Health Endpoints

Configure Kubernetes-compatible liveness and readiness probes.

Overview

The app package provides standard health check endpoints. They work with Kubernetes and other orchestration platforms:

  • Liveness Probe (/healthz) - Shows if the process is alive. Restart if failing.
  • Readiness Probe (/readyz) - Shows if the service can handle traffic.

Basic Configuration

Enable Health Endpoints

Enable health endpoints with defaults.

a, err := app.New(
    app.WithHealthEndpoints(),
)

// Endpoints:
// GET /healthz - Liveness probe
// GET /readyz - Readiness probe

Custom Paths

Configure custom health check paths:

a, err := app.New(
    app.WithHealthEndpoints(
        app.WithHealthzPath("/health/live"),
        app.WithReadyzPath("/health/ready"),
    ),
)

Path Prefix

Mount health endpoints under a prefix.

a, err := app.New(
    app.WithHealthEndpoints(
        app.WithHealthPrefix("/_system"),
    ),
)

// Endpoints:
// GET /_system/healthz
// GET /_system/readyz

Liveness Checks

Basic Liveness Check

Liveness checks should be dependency-free and fast:

a, err := app.New(
    app.WithHealthEndpoints(
        app.WithLivenessCheck("process", func(ctx context.Context) error {
            // Process is alive if we can execute this
            return nil
        }),
    ),
)

Multiple Liveness Checks

Add multiple liveness checks.

a, err := app.New(
    app.WithHealthEndpoints(
        app.WithLivenessCheck("process", func(ctx context.Context) error {
            return nil
        }),
        app.WithLivenessCheck("goroutines", func(ctx context.Context) error {
            if runtime.NumGoroutine() > 10000 {
                return fmt.Errorf("too many goroutines: %d", runtime.NumGoroutine())
            }
            return nil
        }),
    ),
)

Liveness Behavior

  • Returns 200 "ok" if all checks pass
  • Returns 503 if any check fails
  • If no checks configured, always returns 200

Readiness Checks

Basic Readiness Check

Readiness checks verify external dependencies:

a, err := app.New(
    app.WithHealthEndpoints(
        app.WithReadinessCheck("database", func(ctx context.Context) error {
            return db.PingContext(ctx)
        }),
    ),
)

#####

PROBLEM:
Use the health endpoints page to answer these.
1. Which path does the readiness probe use when health endpoints are enabled with defaults?
2. In the example with several liveness checks, what number of goroutines must be exceeded for the "goroutines" check to return an error?
3. What do liveness checks return if any check fails?

#####

Simulation summary

EuIBr (space group Pnma) / r²SCAN+rVV10 / valence-band separation Ev1 − Ev2 within the VBM spin channel: 0.00 eV / energy offset to the valence-band maximum of the other spin channel: 2.43 eV
trigonal BaO6TaU (space group P-31c) / r²SCAN+U / valence-band separation Ev1 − Ev2 within the VBM spin channel: 0.00 eV / energy offset to the valence-band maximum of the other spin channel: 1.32 eV
trigonal FMoO (space group P3m1) / r²SCAN+U+rVV10 / valence-band separation Ev1 − Ev2 within the VBM spin channel: 1.37 eV
monoclinic InO6TeZn2 (space group C2/c) / r²SCAN / valence-band separation Ev1 − Ev2 within the VBM spin channel: 2.30 eV
SrCr2(SeO3)4 (space group P2/m) / r²SCAN+U / valence-band separation Ev1 − Ev2 within the VBM spin channel: 0.00 eV
tetragonal CaCu2HgO6Ra2 (space group P4/mmm) / r²SCAN / valence-band separation Ev1 − Ev2 within the VBM spin channel: 0.00 eV
Sr3LaFe2O8 (space group Amm2) / r²SCAN+U / valence-band separation Ev1 − Ev2 within the VBM spin channel: 0.71 eV
Mn8O21 (space group P-1) / r²SCAN+U / valence-band separation Ev1 − Ev2 within the VBM spin channel: 0.06 eV
CuAl(SO4)2Cl·14H2O (space group P-1) / r²SCAN+rVV10 / valence-band separation Ev1 − Ev2 within the VBM spin channel: 0.75 eV / energy offset to the valence-band maximum of the other spin channel: 0.65 eV
CaIr(BO3)2 (space group R-3) / r²SCAN / valence-band separation Ev1 − Ev2 within the VBM spin channel: 0.01 eV
orthorhombic BeGdRbS3 (space group Cmcm) / r²SCAN+rVV10 / valence-band separation Ev1 − Ev2 within the VBM spin channel: 0.00 eV
orthorhombic Co2GaO7Sr2Y (space group Ima2) / r²SCAN+U / valence-band separation Ev1 − Ev2 within the VBM spin channel: 0.00 eV
Sr2MoO4 (space group Pbca) / r²SCAN+U / valence-band separation Ev1 − Ev2 within the VBM spin channel: 0.00 eV
monoclinic FeO6SrTe2 (space group C2/c) / r²SCAN+U / valence-band separation Ev1 − Ev2 within the VBM spin channel: 1.12 eV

#####

RESULT FOR THIS EXERCISE:
1. /readyz
2. 10000
3. 503